Sunday, December 11, 2011

A Dark Day for Sports


On a day when the dominating news in the sports world should have been the revival of one of the great college basketball rivalries with a one point IU victory over #1 Kentucky or the "upset" Robert Griffin taking the Heisman Trophy (the first in Baylor's history to win it) right out of the hands of the undisputed #1 draft pick, Andrew Luck, we are faced with news of the National League MVP testing positive for PED's.  On a day when my teams - Michigan and Valparaiso - won games that we all expected them too, my joy is corralled by the news of one of our great young baseball stars cheating to make himself famous.

While baseball continues to revive itself from a strike more than 15 years ago which ravaged the fan base and a steroid problem we were supposed to believe was fixed (I mean, look at the home run numbers - they can't possibly be continuing to use the stuff!) this news is devastating.  Presumably, Braun did not just begin to take PED's during this MVP campaign.  Has he been using them his entire career?  Did he just begin taking them a year ago to assist in getting him a contract extension which promised $140 million+ thru 2020?  We'll probably never know the answers and even if Braun opens up about the issue, it's hard to imagine believing anything he says on the topic.

What seems to be hardest for sports writers, fans and those at the top of the baseball world to answer is - if we were placed in the same position as these players, would we do the same things?  It's easy to take the ground of moral superiority and say that we are all above this, but given the millions that are being thrown around and the perception of "everyone is doing it", I will admit that I could see myself ending up in Braun's shoes.

Baseball (and for that matter Football, Basketball and every other major sport) is not PURE as we like to believe it once was.  For the players, I would contend that building a lasting legacy is no longer (if it ever was) the driving factor in their career arc.  While making the Hall of Fame is certainly still an honor, the objective for the player today is to maximize their earnings over the life of their career, and who can blame them for that?  It's the same thing the owners want to do and its the same thing all of us want to do in our jobs.

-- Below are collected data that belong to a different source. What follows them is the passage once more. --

Crystal & Space group & System & Theory & Remark & Result \\
\hline
Ge$_2$In$_6$O$_9$Pt & Fm-3m, no. 225 & +1.5% biaxial strain in (001), no Poisson relaxation & DFT (PBE) & - & nearest-neighbor distance averaged over all atoms 2.070 angstrom; minimum first-shell distance around O 1.790 angstrom; maximum first-shell O–neighbour separation r$_{max}$ 2.682 angstrom \\
CoCu & R-3m, no. 166 & - & revPBE & - & volume per atom 11.8 Å³ per atom \\
GaInN$_2$ & R3m, no. 160 & +1.5% biaxial strain parallel to (0001) & GFN1-xTB (tight binding) & - & strain energy per atom 3.381 meV atom⁻¹; avg. in-plane stress (+ = tension) 2.321 GPa \\
BaLaO$_6$RuSr & R3, no. 146 & -3% biaxial strain parallel to (0001) & DFT (PBE) & - & volume per atom 15.6 Å³ per atom \\
AlGa$_3$In$_2$N$_6$ & Pm, no. 6 & -0.75% biaxial strain parallel to (001) & DFT (PBE) & - & volume per atom 12.8 Å³ per atom \\
Ga$_4$Se$_3$Te & P3m1, no. 156 & - & PET-OMat-S+D3(BJ) (machine-learned potential) & - & arithmetic mean of the Voigt and Reuss shear moduli 17.83 GPa; Hill-averaged Young's modulus 44.65 GPa; single-crystal elastic constant C11 84.52 GPa; single-crystal elastic constant C12 24.38 GPa; single-crystal elastic constant C13 11.00 GPa; single-crystal elastic constant C33 36.22 GPa \\
BrPPd & P2$_1$2$_1$2$_1$, no. 19 & -1% biaxial strain parallel to (100) & DFT (PBE) & - & volume per atom 21.5 Å³ per atom \\
FeIP & Pmn2$_1$, no. 31 & - & DFT (PBEsol) & - & arithmetic mean of the Voigt and Reuss shear moduli 68.29 GPa; Hill-averaged Young's modulus 167.9 GPa; Poisson's ratio from the Hill-averaged bulk and shear moduli 0.229; isotropic aggregate V$_P$ 5.389 km/s; speed of sound (shear waves, polycrystal) 3.193 km/s \\
GaSe & - & ultrathin sheet & PET-OMAD-S (machine-learned potential) & - & softest optical mode frequency at q = 0 (negative if unstable) 48.97 cm-1 \\
C$_2$GeSi$_2$Sn & Cm, no. 8 & +1.5% biaxial strain in (100), no Poisson relaxation & DFT-LDA & - & near-Fermi-level density of states (DOS, window half-width ≈ 0.2 eV) 0.086 states/eV per atom; strain energy per atom 6.607 meV atom⁻¹; avg. in-plane stress (+ = tension) 4.695 GPa \\
C$_2$Cs$_2$Pt & P-3m1, no. 164 & - & DFT (PBE) & doubtful & harmonic average of the effective mass of holes over crystal directions 0.385 m0 \\
HfMgO$_6$SrTi & F-43m, no. 216 & - & MACE-MPA-0+D3(BJ) (machine-learned potential) & - & volume per atom 12.5 Å³ per atom \\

In today's world of being able to pull up any statistics we want on any player at any time in a matter of moments a player's legacy doesn't have the same meaning it once did.  We aren't relegated to finding this information on the back's of baseball cards and there are no more bar bets that can't be answered within seconds with a mobile phone.  Let's stop kidding ourselves in to believing that players are playing for the love of the game.  They are playing because us fans continue to watch, continue to go to games and continue to pay outrageous prices to wear our teams' gear and come to games.  They are playing for their next paycheck - which for most people with those aspirations, never come.  They are playing to prolong their careers - to make as much as they can in the short time they are stars, so that when they leave the sporting world their lives are relatively unaffected.  And why do we blame them for taking extraordinary measure to maximize their value?